You are currently viewing What does setMaster(local[*]) mean in Spark

What does setMaster(local[*]) mean in Spark? I would explain what is setMaster() function used for and what is the meaning of value local[*] in Spark. Apache Spark is the largest open source project with a unified analytics engine for large-scale data processing.

Understanding the Spark core architecture helps us to know what exactly setMaster() and param local[*] means in Spark, so let’s go through it once.

1. Spark Architecture

Simply Spark works using the Master-Slave mechanism. 

setMaster local[*] in spark
Spark Architecture
source: Spark

Here, the key concepts to remember are

Master or Driver : Heart of the spark application. Run’s your main() function and analyze the code and executor’s required to complete this work and distributes the work to Slaves(executor’s) in terms of Task

Cluster Manager: A cluster or group of machines, pools the resources of many machines together allowing us to use all the cumulative resources as if they were one. It provides executor resources as requested by the Master or Driver.

Executor or Slave: The executors are responsible for carrying out the work that the driver assigns them and reporting the state of the computation on that executor back to driver.

Core elements of spark.

So on a high level, the master in spark analyzes the work that is needed and the executor will complete that work assigned to it by the master.

2. What are Task/Cores/Slots/Threads?

Task: It is the piece of code that an executor gets to run. Cores are the maximum number of tasks an executor can run in parallel.

Slot: It is sometimes referred to as the number of cores available per executor. Although slots are often referred to as cores in Spark, they’re implemented as threads that work on a physical core’s thread and don’t need to correspond to the number of physical CPU cores on the machine (since different CPU manufacturers can architect multi-threaded chips differently). 

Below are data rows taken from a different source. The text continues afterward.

Si 6.343 2.828 18.422
Co 2.844 4.965 18.431
Si 1.979 7.187 18.37
Si 6.363 7.199 18.394
Co 2.86 0.566 18.461
Co 7.251 0.572 18.468
Co 7.231 4.972 18.453
Co 0.659 1.499 19.748
Co 5.037 1.498 19.743
Co 0.651 5.885 19.729
Co 5.031 5.88 19.721
Si 4.158 3.649 19.788
Si 8.551 3.656 19.805
Si 4.168 8.018 19.781
Si 8.556 8.018 19.785
Si 2.799 1.452 20.601
Si 7.182 1.45 20.61
Si 2.795 5.832 20.587
Si 7.174 5.835 20.601
Co 1.929 8.068 20.643
Co 6.311 8.069 20.642
Co 1.929 3.697 20.654
Co 6.304 3.695 20.655
Co 4.11 2.776 21.936
Co 8.498 2.772 21.935
Co 4.116 7.15 21.919
Co 8.499 7.155 21.927
Si 0.608 0.626 21.983
Si 4.992 0.629 21.975
Si 0.603 5.014 21.977
Si 4.981 5.011 21.978
Co 2.848 0.583 22.834
Si 1.973 2.826 22.794
Si 6.357 2.823 22.791
Co 2.839 4.966 22.849
Co 7.224 4.962 22.845
Si 1.98 7.195 22.782
Si 6.358 7.199 22.785
Co 7.224 0.58 22.852
Co 0.671 1.514 24.13
Co 5.058 1.514 24.118
Co 0.649 5.883 24.125
Co 5.045 5.888 24.12
Si 8.536 3.638 24.188
Si 4.154 3.661 24.21
Si 4.167 8.031 24.176
Si 8.537 8.03 24.19
Si 2.817 1.447 24.964
Si 7.187 1.441 25.015
Co 6.304 3.657 25.031
Si 2.777 5.817 25.025
Si 7.156 5.825 25.009
Co 6.296 8.048 25.011
Co 1.913 8.062 24.977
Co 1.914 3.708 25.058
Co 4.146 2.759 26.304
Co 8.546 2.758 26.333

Threads: are the virtual components or codes, which divide the physical core of a CPU into multiple virtual cores.

Let’s put our understanding together using the above diagram, the diagram above is showing 2 Core Executor nodes

  • A task is a piece of code that runs on the executor. Simply, in spark one Task is created for processing one partition
    1 Task = 1 Partition
    By creating Tasks, the Driver can assign units of work to Slots on each Executor for parallel execution.
  • Number of Cores per executor = Number of Tasks it can run parallel per executor.
    Here in our case, each executor can run 2 tasks
    1 Executor = 2 Cores = 2 Tasks (in parallel)
  • Most processors of today are multi-threaded. If your CPU splits 1 physical core into 2 virtual cores i.e. 2 threads
    1 Executor = 2 Cores = 4 Threads

So overall, each Executor can run n Partitions(Tasks) in parallel using n cores available per executor.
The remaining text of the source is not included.